B. The Local Rules of This Court

This Court's Local Rule 26 provides guidance on what this District deems "timely" disclosure. Local Rule 26 requires that "[d]iscovery depositions must be completed before the discovery deadline."[13] Local Rule 26 further explains that "[w]ritten discovery is not timely unless the response to that discovery would be due before the discovery deadline." Thus, it is quite clear that this Court's Local Rules require that discovery be complete by the discovery deadline. Hence, reading this Court's Local Rule 26, in pari materia, with Federal Rule of Procedure 26(e)'s requirement that witnesses be disclosed in a "timely manner", leads to the inescapable conclusion that parties are obliged to disclose witnesses in sufficient time to permit the witnesses deposition to be complete before the discovery deadline.

Giving mutual affect to Rule 26 of the Federal Rules of Procedure and this Court's Local Rule 26, the Court finds that disclosure of a fact witness on the last day that "discovery [was] due" was not timely.

C. Sanction for Failure to Timely Disclose

Rule 37 of the Federal Rules of Civil Procedure require exclusion of an untimely named witness "unless the failure was substantially justified or is harmless."[14]

1. Was the Untimely Disclosure Substantially Justified?

Plaintiff argues that he "was not able to confirm the witness' availability and willingness to testify at the May 28 hearing until May 7." Plaintiff explained,

During the course of preparing for the preliminary injunction hearing set for May 28, Plaintiff sought to obtain a fact witness who could testify as to how common core state standards and aligned-common assessments affect how and what is taught in the classroom. Shawna Dufrene, a fourth grade teacher in Lake Charles, Louisiana, was identified as someone who may be able to testify in this regard. Plaintiff's Counsel reached out to Ms. Dufrene but was unable to confirm her willingness and availability to testify at the May 28 hearing until the late afternoon of May 7.

In the Court's view, the Plaintiff was not justified in failing to disclose Ms. Dufrene as a "May Call" witness as soon as she was identified but before her willingness to testify and her availability could be confirmed. In fact, FRCP 26(a)(1)(A)(1) requires the disclosure of witnesses who "the disclosing party may use to support its claims". (Italics added)

2. Was Late Disclosure Harmless?

Plaintiff maintains that the late timing of the disclosure is harmless because the Defendants may depose Ms. Dufrene before the hearing, whom the Plaintiff has offered to make available for deposition "either in person, by telephone or by video conferencing".[15] The Defendants counter that requiring them to take the deposition of this late proposed witness would "significantly reduce the already limited time available to Defendants to prepare for the evidentiary hearing."[16]

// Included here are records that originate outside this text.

Simulation summary

Within r²SCAN, La3Mg3PdIn2 (P-62m, No. 189) is found to have a volume of 27.3 Å³/atom.

Cs2Y2PaSe6 (C2/m, No. 12) was studied in r2SCAN+rVV10, where its volume equals 34.9 Å³/atom.

Within r²SCAN, La3Ga4Ge (I4/mcm, No. 140) is found to have a volume of 24.9 Å³/atom.

Ca2MoN3 (P-1, No. 2) was studied in r²SCAN, where its volume equals 15.1 Å³/atom.

In experiments on LuIrSi (Pnma), the volume is 16.97 Å³/atom (diffraction). Within r²SCAN, LuIrSi (Pnma) is found to have a volume of 17.0 Å³/atom.

Mg2Co3Zn (R-3m, No. 166) was studied in r²SCAN, where its volume equals 13.8 Å³/atom.

Tl5PaSe5 (C2/m, No. 12) was studied in r2SCAN+rVV10, where its volume equals 31.9 Å³/atom.

Within r²SCAN, LaCu9Ag2 (R-3m, No. 166) is found to have a volume of 14.4 Å³/atom.

CaInTaO5 (C2/c, No. 15) was studied in r²SCAN, where its volume equals 15.1 Å³/atom.

Within r²SCAN, LaMgB12 (P4/mmm) is found to have a volume of 10.0 Å³/atom.

Sr2MnRhO6 (I4/m, No. 87) was studied in r2SCAN+U, where its volume equals 11.6 Å³/atom.

Y2MgCo2 (P4/mbm, No. 127) was studied in r²SCAN, where its volume equals 21.0 Å³/atom.

Within r²SCAN, BaZnIn6 (P4/mmm, No. 123) is found to have a volume of 27.7 Å³/atom.

SrAu4In4 (P42/nmc) was studied in r²SCAN, where its volume equals 24.2 Å³/atom.

Within r²SCAN, Ba2CrO5 (I4mm) is found to have a volume of 16.6 Å³/atom.

Within r2SCAN+U, K3Pu(PO4)2 (P21/m) is found to have a volume of 14.4 Å³/atom.

Within r2SCAN+rVV10, Ti2Se9 (P-1) is found to have a volume of 25.7 Å³/atom.

Within r²SCAN, La4CoPt (C2/c, No. 15) is found to have a volume of 29.8 Å³/atom.

Within r²SCAN, double perovskite Ca2ScSbO6 is found to have a volume of 12.2 Å³/atom.

Within r²SCAN, La5Zn4In (P4/mmm, No. 123) is found to have a volume of 27.3 Å³/atom.

C13H8N4S4 (C2/c) was studied in r2SCAN+rVV10, where its volume equals 12.1 Å³/atom.

Within r2SCAN+rVV10, La6GeTe5 (C2/m, No. 12) is found to have a volume of 33.3 Å³/atom.

Within r²SCAN, MnTi2Se2S2 (C2/m, No. 12) is found to have a volume of 19.4 Å³/atom.

When C4HBr2NO2 (P21/c) is measured, the volume is 15.94 Å³/atom (298 K, diffraction). C4HBr2NO2 (P2_1/c, No. 14) was studied in r2SCAN+rVV10, where its volume equals 15.0 Å³/atom.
Simulation summary

- CaAu2Al in Pnma, No. 62, In-on-Al substitution, site fraction 1/8: r2SCAN lattice parameter a 7.534 Å, lattice constant b 7.130 Å, cell length c 6.184 Å, average nearest-neighbor distance at the 6-coordinate dopant site 2.803 Å, relative change in mean atomic volume 1.664 %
We ran rev-vdW-DF2 on the (010) GeSi₂N₄ surface (space group P2₁/m) (film thickness 5.9 Å) (remark: doubtful: it includes the strain energy of another functional's geometry) and found that its surface energy is 2.61 J/m².
When the (11-20) surface of RbAsF6 (space group R-3) (3.9 Å film) is calculated with PET-MAD-S 1.6+D3(BJ) (machine-learned potential), the surface energy is 0.21 J/m².
We ran LDA on the (110) PtPdNi₂ surface (space group Pmmm) (film thickness 6.5 Å) (remark: doubtful: it includes the strain energy of another functional's geometry) and found that its surface energy is 2.18 J/m².
When the (11-20) surface of Ag (space group R-3m) (8.6 Å film) is calculated with LDA (VWN) (remark: doubtful: it includes the strain energy of another functional's geometry), the surface energy is 1.38 J/m². As measured, Ag (Fm-3m) has a mean surface energy of 1.13 J/m² (solid-vapor interface).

First-principles data

[HSE06+rVV10 on r2SCAN+rVV10 geometries] one Ru atom on free-standing pristine monolayer 1H-WS2, where it lands, in a periodic sheet of 81 atoms: highest filled level relative to the vacuum (on the atom's side) = -5.26 eV, lowest empty level relative to the vacuum (on the atom's side) = -3.90 eV
[r2SCAN+rVV10] single Ga atom on freestanding 1H-MoS2 monolayer with an S divacancy formed by removing the top and bottom S atoms of one column, where it lands, in a periodic sheet of 79 atoms: highest filled level relative to the vacuum (on the atom's side) = -5.29 eV, lowest empty level relative to the vacuum (on the atom's side) = -4.73 eV
[HSE06+rVV10 on r2SCAN+rVV10 geometries] single In atom on freestanding 1H-MoSe2 monolayer with an Se divacancy formed by removing the top and bottom Se atoms of one column, where it lands, in a periodic sheet of 79 atoms: highest filled level relative to the vacuum (on the atom's side) = -5.26 eV, lowest empty level relative to the vacuum (on the atom's side) = -4.15 eV
[HSE06+rVV10 on r2SCAN+rVV10 geometries] Ta adatom on a free-standing GaS monolayer containing a single top-layer S vacancy, where it lands from above, in a periodic sheet of 63 atoms: highest filled level relative to the vacuum (on the atom's side) = -5.70 eV, lowest empty level relative to the vacuum (on the atom's side) = -3.79 eV
[r2SCAN+rVV10] one Cr atom on free-standing monolayer 1H-MoTe2 with one Mo vacancy, where it lands, in a periodic sheet of 62 atoms: highest filled level relative to the vacuum (on the atom's side) = -4.64 eV, lowest empty level relative to the vacuum (on the atom's side) = -4.18 eV
[HSE06+rVV10 on r2SCAN+rVV10 geometries] one Sn atom on free-standing monolayer 1H-MoS2 with a 21.8° tilt boundary of pentagons and heptagons, with S-S bonds, where it lands, in a periodic sheet of 120 atoms (remark: the cell has a second, opposite boundary; the spin state depends on the k-mesh): highest filled level relative to the vacuum (on the atom's side) = -5.50 eV, lowest empty level relative to the vacuum (on the atom's side) = -5.10 eV
[HSE06+rVV10 on r2SCAN+rVV10 geometries] isolated Fe atom on substrate-free 1H-MoS2 single layer with a same-side S vacancy pair on nearest-neighbour sites of the upper face, where it lands from above, in a periodic sheet of 79 atoms: highest filled level relative to the vacuum (on the atom's side) = -5.55 eV, lowest empty level relative to the vacuum (on the atom's side) = -4.63 eV
[r2SCAN+rVV10] Sb adatom on a free-standing GaSe monolayer containing a single top-layer Se vacancy, where it lands from above, in a periodic sheet of 63 atoms: highest filled level relative to the vacuum (on the atom's side) = -5.88 eV, lowest empty level relative to the vacuum (on the atom's side) = -5.25 eV
[HSE06+rVV10 on r2SCAN+rVV10 geometries] one Mg atom on free-standing monolayer 1T-PtSe2 with two Se vacancies, one in each face and as close as they can be, where it lands, in a periodic sheet of 46 atoms: highest filled level relative to the vacuum (on the atom's side) = -5.46 eV, lowest empty level relative to the vacuum (on the atom's side) = -4.51 eV
[r2SCAN+rVV10] one Zr atom on free-standing monolayer 1H-MoS2 with a vacancy of one Mo and all its six S neighbours, where it lands, in a periodic sheet of 74 atoms: highest filled level relative to the vacuum (on the atom's side) = -5.74 eV, lowest empty level relative to the vacuum (on the atom's side) = -5.59 eV
[HSE06+rVV10 on r2SCAN+rVV10 geometries] one Cu atom on free-standing pristine monolayer 1H-MoS2, where it lands, in a periodic sheet of 81 atoms: highest filled level relative to the vacuum (on the atom's side) = -4.53 eV, lowest empty level relative to the vacuum (on the atom's side) = -4.06 eV
[r2SCAN+rVV10] individual Zn atom on a free-standing 1H-MoS2 monolayer in which O occupies one S site of the upper S plane, where it lands from above, in a periodic sheet of 81 atoms: highest filled level relative to the vacuum (on the atom's side) = -5.62 eV, lowest empty level relative to the vacuum (on the atom's side) = -4.50 eV
[HSE06+rVV10 on r2SCAN+rVV10 geometries] one Sn atom on substrate-free monolayer 1H-WS2 with one vacant W site, where it lands, in a periodic sheet of 80 atoms: highest filled level relative to the vacuum (on the atom's side) = -5.47 eV, lowest empty level relative to the vacuum (on the atom's side) = -4.67 eV
[r2SCAN+rVV10] one Zn atom on a free-standing 1H-WS2 sheet with a WS3 vacancy complex cut from the top side, three S neighbours of the missing W being absent, where it lands from above, in a periodic sheet of 77 atoms: highest filled level relative to the vacuum (on the atom's side) = -5.73 eV, lowest empty level relative to the vacuum (on the atom's side) = -5.08 eV
[HSE06+rVV10 on r2SCAN+rVV10 geometries] one Ru atom on substrate-free monolayer 1H-WSe2 with one vacant W site, where it lands from above, in a periodic sheet of 80 atoms: highest filled level relative to the vacuum (on the atom's side) = -5.12 eV, lowest empty level relative to the vacuum (on the atom's side) = -4.43 eV
[r2SCAN+rVV10] single Cs atom on freestanding 1H-WSe2 monolayer with an Se divacancy formed by removing the top and bottom Se atoms of one column, where it lands, in a periodic sheet of 79 atoms: highest filled level relative to the vacuum (on the atom's side) = -3.80 eV, lowest empty level relative to the vacuum (on the atom's side) = -3.37 eV
[r2SCAN+rVV10] single Zr atom on defective monolayer h-BN (divacancy, free-standing), where it lands, in a periodic sheet of 70 atoms: highest filled level relative to the vacuum (on the atom's side) = -3.48 eV, lowest empty level relative to the vacuum (on the atom's side) = -2.54 eV
[r2SCAN+rVV10] single Rh adatom on a free-standing pristine InSe monolayer, where it lands, in a periodic sheet of 64 atoms: highest filled level relative to the vacuum (on the atom's side) = -5.76 eV, lowest empty level relative to the vacuum (on the atom's side) = -4.74 eV
[HSE06+rVV10 on r2SCAN+rVV10 geometries] one Li atom on substrate-free monolayer 1H-MoSe2 with one vacant Mo site, where it lands, in a periodic sheet of 80 atoms: highest filled level relative to the vacuum (on the atom's side) = -5.61 eV, lowest empty level relative to the vacuum (on the atom's side) = -4.94 eV
[HSE06+rVV10 on r2SCAN+rVV10 geometries] one Ti atom on an ideal, vacancy-free hexagonal bilayer SiO2 film (free-standing), where it lands, in a periodic sheet of 84 atoms: highest filled level relative to the vacuum (on the atom's side) = -3.41 eV, lowest empty level relative to the vacuum (on the atom's side) = -2.54 eV
[HSE06+rVV10 on r2SCAN+rVV10 geometries] isolated Bi atom on substrate-free 1H-WS2 single layer with a same-side S vacancy pair on nearest-neighbour sites of the upper face, where it lands from above, in a periodic sheet of 79 atoms: highest filled level relative to the vacuum (on the atom's side) = -5.87 eV, lowest empty level relative to the vacuum (on the atom's side) = -5.13 eV
[r2SCAN+rVV10] single Pd atom on freestanding monolayer 1H-MoS2 with a top-and-bottom S pair both substituted by O, where it lands, in a periodic sheet of 81 atoms: highest filled level relative to the vacuum (on the atom's side) = -5.68 eV, lowest empty level relative to the vacuum (on the atom's side) = -4.28 eV
[HSE06+rVV10 on r2SCAN+rVV10 geometries] one Ag atom on free-standing monolayer 1H-MoS2 with one S vacancy in the top face, under 4% biaxial tensile strain, where it lands from above, in a periodic sheet of 80 atoms: highest filled level relative to the vacuum (on the atom's side) = -5.83 eV, lowest empty level relative to the vacuum (on the atom's side) = -4.94 eV
[r2SCAN+rVV10] one Hf atom on free-standing pristine monolayer 1T-PtS2, where it lands, in a periodic sheet of 48 atoms: highest filled level relative to the vacuum (on the atom's side) = -5.28 eV, lowest empty level relative to the vacuum (on the atom's side) = -4.63 eV
[HSE06+rVV10 on r2SCAN+rVV10 geometries] free-standing pristine monolayer 1T-PtS2: highest filled level relative to the vacuum = -7.11 eV, lowest empty level relative to the vacuum = -4.36 eV
[r2SCAN+rVV10] one Fe atom on free-standing monolayer InSe with one Se vacancy in the upper face, where it lands from above, in a periodic sheet of 63 atoms: highest filled level relative to the vacuum (on the atom's side) = -5.43 eV, lowest empty level relative to the vacuum (on the atom's side) = -4.60 eV
[HSE06+rVV10 on r2SCAN+rVV10 geometries] lone iridium (Ir) atom on free-standing pristine monolayer h-BN, lattice stretched 4% in both in-plane directions, where it lands, in a periodic sheet of 72 atoms: highest filled level relative to the vacuum (on the atom's side) = -5.49 eV, lowest empty level relative to the vacuum (on the atom's side) = -3.24 eV
[HSE06+rVV10 on r2SCAN+rVV10 geometries] one Zn atom on free-standing monolayer h-BN with a four-atom hole (one N and its three neighbours) whose 6 rim atoms each carry one H, where it lands, in a periodic sheet of 74 atoms: highest filled level relative to the vacuum (on the atom's side) = -6.41 eV, lowest empty level relative to the vacuum (on the atom's side) = -1.44 eV
[HSE06+rVV10 on r2SCAN+rVV10 geometries] free-standing monolayer 1H-MoS2 with one S vacancy in the upper face, at 4% biaxial tension, in a periodic sheet of 80 atoms: highest filled level relative to the vacuum (upper face) = -6.14 eV, lowest empty level relative to the vacuum (upper face) = -5.00 eV
[HSE06+rVV10 on r2SCAN+rVV10 geometries] free-standing pristine monolayer 1T-HfS2: highest filled level relative to the vacuum = -7.04 eV, lowest empty level relative to the vacuum = -4.94 eV
[r2SCAN+rVV10] isolated Cr atom on free-standing monolayer h-BN with a four-atom hole (one N and its 3 neighbours) passivated by one H on each of its 6 rim atoms, where it lands, in a periodic sheet of 74 atoms: highest filled level relative to the vacuum (on the atom's side) = -4.05 eV, lowest empty level relative to the vacuum (on the atom's side) = -1.73 eV
[HSE06+rVV10 on r2SCAN+rVV10 geometries] Co single atom on pristine 1H-phase MoTe2 monolayer, free-standing, where it lands, in a periodic sheet of 63 atoms: highest filled level relative to the vacuum (on the atom's side) = -4.29 eV, lowest empty level relative to the vacuum (on the atom's side) = -3.68 eV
DFT results

Within DFT-LDA, 3-layer MoS₂ with AbA BcB CaC stacking (stacking read from the bottom up, capitals denote anions, doped in a symmetric double-gate geometry, carrier temperature 300 K, ions clamped, steps taken as upper minus lower vacuum after extrapolating each to halfway between the outermost atomic planes) (remark: the same calculation in r2SCAN+rVV10 missed its lab check) is found to have a potential jump when doped with 3×10¹³ e⁻/cm² of -74.3 mV.
WSe₂ (3 layers, stacking AbA/CaC/AbA) (stacking read from the bottom up, capitals denote anions, doped in a symmetric double-gate geometry, carrier temperature 300 K, ions clamped, steps taken as upper minus lower vacuum after extrapolating each to halfway between the outermost atomic planes) was studied in DFT-LDA (remark: the same calculation in r2SCAN+rVV10 missed its lab check), where its potential jump when doped with 3×10¹³ e⁻/cm² equals 0.0 mV.
Within rev-vdW-DF2 with spin-orbit coupling, a 0°-aligned heterobilayer with a MoS₂ bottom layer, a WS₂ top layer and the stacking sequence AbA BcB (sites lettered from the bottom, anions in capitals, strained to a common lattice, doped by two symmetric gates, carriers at 300 K, atoms held fixed, steps are vacuum above minus below, each extrapolated to the plane midway between the outermost atoms) (remark: the same calculation in r2SCAN+rVV10 missed its lab check) is found to have a potential jump when doped with 3×10¹³ e⁻/cm² of 107.1 mV.
parallel-stacked bilayer MoSi₂N₄ (AbBcBbA BcCaCcB) (stacking read from the bottom up, capitals denote anions, doped in a symmetric double-gate geometry, carrier temperature 300 K, ions clamped, steps taken as upper minus lower vacuum after extrapolating each to halfway between the outermost atomic planes) was studied in r2SCAN+rVV10 (remark: this method missed its lab check), where its potential jump when doped with 3×10¹³ e⁻/cm² equals 17.0 mV.
an AbA CaC-stacked parallel heterobilayer of MoSe₂ atop WSe₂ (sites lettered from the bottom, anions in capitals, strained to a common lattice, doped by two symmetric gates, carriers at 300 K, atoms held fixed, steps are vacuum above minus below, each extrapolated to the plane midway between the outermost atoms) was studied in r2SCAN+rVV10 (remark: this method missed its lab check), where its potential jump when doped with 3×10¹³ e⁻/cm² equals -185.2 mV.
4-layer MoSe₂ with AbA BcB AbA BcB stacking (stacking read from the bottom up, capitals denote anions, doped in a symmetric double-gate geometry, carrier temperature 300 K, ions clamped, steps taken as upper minus lower vacuum after extrapolating each to halfway between the outermost atomic planes) was studied in rev-vdW-DF2 (remark: the same calculation in r2SCAN+rVV10 missed its lab check), where its potential jump when doped with 3×10¹³ e⁻/cm² equals -37.1 mV.
Within rev-vdW-DF2, the AbA–BcB stacking of bilayer MoSSe with its S-Mo-Se sheets in S-to-S contact (stacking read from the bottom up, capitals denote anions, doped in a symmetric double-gate geometry, carrier temperature 300 K, ions clamped, steps taken as upper minus lower vacuum after extrapolating each to halfway between the outermost atomic planes) (remark: the same calculation in r2SCAN+rVV10 missed its lab check) is found to have a potential jump when doped with 3×10¹³ e⁻/cm² of -28.0 mV.
a 4-layer stack of H-MoTe2 in AbA BcB CaC AbA stacking (stacking read from the bottom up, capitals denote anions, doped in a symmetric double-gate geometry, carrier temperature 300 K, ions clamped, steps taken as upper minus lower vacuum after extrapolating each to halfway between the outermost atomic planes) was studied in rev-vdW-DF2 (remark: the same calculation in r2SCAN+rVV10 missed its lab check), where its potential jump when doped with 3×10¹³ e⁻/cm² equals -48.1 mV.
First-principles data

Q: What does rMS-RPBEl give for BiK$_2$CsF$_6$ (R3) (remark: doubtful)?
A: The harmonic mean of the directional hole effective masses is 5.048 mₑ.

Task: estimate the rSCAN result for PbBaTe$_2$ (R$\bar{3}$m).
Answer: harmonic mean of the directional hole effective masses 0.413 mₑ

Task: estimate the r2SCAN meta-GGA result for Cs$_4$H$_3$F (I4/mmm).
Answer: harmonic mean of the directional hole effective masses 0.715 mₑ

Q: What does DFT (PBEsol) give for BeBaSbH (P3m1)?
A: The harmonic mean of the directional hole effective masses is 0.697 mₑ, the Hill shear modulus is 39.22 GPa, the Young's modulus E in the Hill approximation is 93.59 GPa, the elastic stiffness constant C$_{11}$ is 115.8 GPa and the elastic stiffness constant C$_{12}$ is 20.77 GPa.

Task: estimate the DFT (PBEsol) result for B$_7$NAs$_6$ (R3).
Answer: harmonic mean of the directional hole effective masses 0.376 mₑ, Hill shear modulus 141.6 GPa, Young's modulus E in the Hill approximation 326.6 GPa, elastic stiffness constant C$_{11}$ 356.7 GPa and elastic stiffness constant C$_{12}$ 62.59 GPa

Q: What does r2SCAN+D4 give for BiAuF$_4$ (I4$_1$/amd)?
A: The harmonic mean of the directional hole effective masses is 5.976 mₑ.

Q: What does SCAN give for Zn$_5$CdS$_4$Te$_2$ (P3m1)?
A: The harmonic mean of the directional hole effective masses is 0.296 mₑ.

Task: estimate the r2SCAN meta-GGA result for Cd$_2$Ag$_2$Ba$_2$S$_5$ (C2/m).
Answer: harmonic mean of the directional hole effective masses 0.530 mₑ and Γ-point frequency of the computational cell's topmost phonon branch 305.5 cm^-1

Simulation summary

When the (11-20) facet of rhombohedral In2NSb (No. 160) (7.8 Å thick) is calculated with GGA-PBEsol, the surface formation energy is 0.3 J m-2.
We ran GGA-PBEsol on cubic Nb6PbSi (No. 200) and found that its ΘD (elastic) is 365.2 K.
We ran rev-vdW-DF2 on a sheet of WMoTe4 (Pmma) (2 layers) and found that its ionisation energy is 5.0 eV.
When a neutral Ge vacancy (site 2 of 3) in monoclinic SiGe (No. 12) (36 atoms per supercell) is calculated with GGA-PBEsol, the calculated E_gap (HOMO-LUMO) is 0.000 eV.
We ran GGA-PBE on neutral N in an interstitial position in tetragonal Hf7ZrC8 (No. 123) (32 atoms per supercell) and found that its DOS within ~0.4 eV of EF is 0.206 states/eV per atom.
We ran GGA-PBEsol on the (0001) surface of Ni2Ga3 (P-3m1) (9.9 Å film) and found that its electron work function is 4.4 eV.
We ran SCAN on a neutral Cu interstitial in Se (P3121) (27-atom cell, from the pure elements) (remark: doubtful: it includes the strain energy of another functional's geometry) and found that its energy of formation is 1.8 eV.
When the (101) facet of tetragonal TiV4Si3 (No. 140) (6.3 Å thick) is calculated with GGA-PBE, the mean nearest-neighbour distance is 2.468 Å, the geometric slab thickness excluding atomic radii is 5.057 Å and the minimum nearest-neighbour distance is 2.427 Å.
When a substitutional Cd impurity at the Al site (site 1 of 2) in monoclinic Al2TaNbO8 (No. 8) (1/6 substitution) is calculated with GGA-PBEsol, the a is 12.40 Å, the b lattice parameter is 3.797 Å, the c-axis lattice parameter is 6.547 Å, the average nearest-neighbor distance at the 6-coordinate dopant site is 2.157 Å and the relative change in volume per atom is 3.881 %.
When the (111) facet of fcc Au (7.0 Å thick) is calculated with PBE+SOC, the electron work function is 5.1 eV. In experiments on it, the work function is 5.26 eV (fcc, single crystal, (111) face).
When rhombohedral Pb2ZrHfO6 (No. 160) is calculated with MACE-MPA-0 (machine-learned potential), the volume is 15 Å^3/atom.
When the (11-20) facet of trigonal FePtNi (No. 156) (4.0 Å thick) is calculated with r²SCAN, the DOS within ~0.2 eV of EF is 0.852 states/eV per atom, the spin polarisation in the vicinity of the Fermi level is -60.50 % and the maximum atom-resolved spin moment is 3.194 μB.
We ran PET-MAD-S 1.6 (machine-learned potential) on rhombohedral Pd2AuCu3Sn6 (No. 146) and found that its ΘD (elastic) is 203.2 K.
We ran SevenNet-l3i5+D3(BJ) (machine-learned potential) on a substitutional Nb impurity at the W site in trigonal WMoS2Se2 (No. 156) (1/4 substitution) and found that its substitution energy E_sub is -0.5 eV.
When neutral interstitial Si in orthorhombic PtPdSi2 (No. 31) (32 atoms per supercell) is calculated with rev-vdW-DF2, the DOS within ~0.4 eV of EF is 0.313 states/eV per atom.
We ran GGA-PBEsol on PtNiGeSi (P21/m) and found that its volume is 14 Å^3/atom.
When the (010) facet of monoclinic Sc3In2GaN6 (No. 12) (4.8 Å thick) is calculated with r²SCAN, the surface formation energy is 2.4 J m-2.
We ran HSE on trigonal SnSi2CGe2 (No. 156) and found that its calculated minimum direct energy gap is 0.157 eV.
When the (100) facet of orthorhombic BaCaZr2O6 (No. 44) (11.8 Å thick) is calculated with GGA-PBE (remark: doubtful: the cells may differ in a second way, such as a distortion that only some of them made, so their differences needn't come from the stated change), the ionisation energy is 5.4 eV.
When the (10-10) facet of rhombohedral CoAl (No. 166) (4.6 Å thick) is calculated with GGA-PBEsol, the DOS within ~0.2 eV of EF is 0.752 states/eV per atom, the spin polarisation in the vicinity of the Fermi level is -21.08 % and the maximum atom-resolved spin moment is 1.336 μB.
When Al (Fm-3m) is calculated with GGA-PBE, the B0 is 78 GPa. When it is measured, the bulk modulus is 75 GPa (pure, soft).
We ran GGA-PBE on the (110) surface of Li2AgAl (F-43m) (4.4 Å film) and found that its electron work function is 3.3 eV.
We ran GGA-PBEsol on the (100) facet of orthorhombic GeSiO4 (No. 65) (12.1 Å thick) and found that its surface formation energy is 1.3 J m-2.
We ran GGA-PBE on the (11-20) facet of rhombohedral Cd2Zn3S4Se (No. 160) (8.0 Å thick) and found that its conduction band minimum below the vacuum level is 4.1 eV.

Consulting the Local Rules, the Court again finds guidance. As previously noted, this Court's Local Rules require that discovery depositions be completed by the discovery deadline. Implicitly, the Court recognizes that obliging parties to take discovery depositions in the waning days before trial may be counter-productive to effective trial preparation. Of course, under the Local Rules, the parties may consent to completing depositions after the discovery deadline, but the parties in this case have not done so.

Accordingly, the Court GRANTS the Defendant's Motion to Exclude Late-Disclosed Witness Testimony [17], and Ms. Dufrene will not be permitted to testify at the Preliminary Injunction Hearing on May 28, 2015.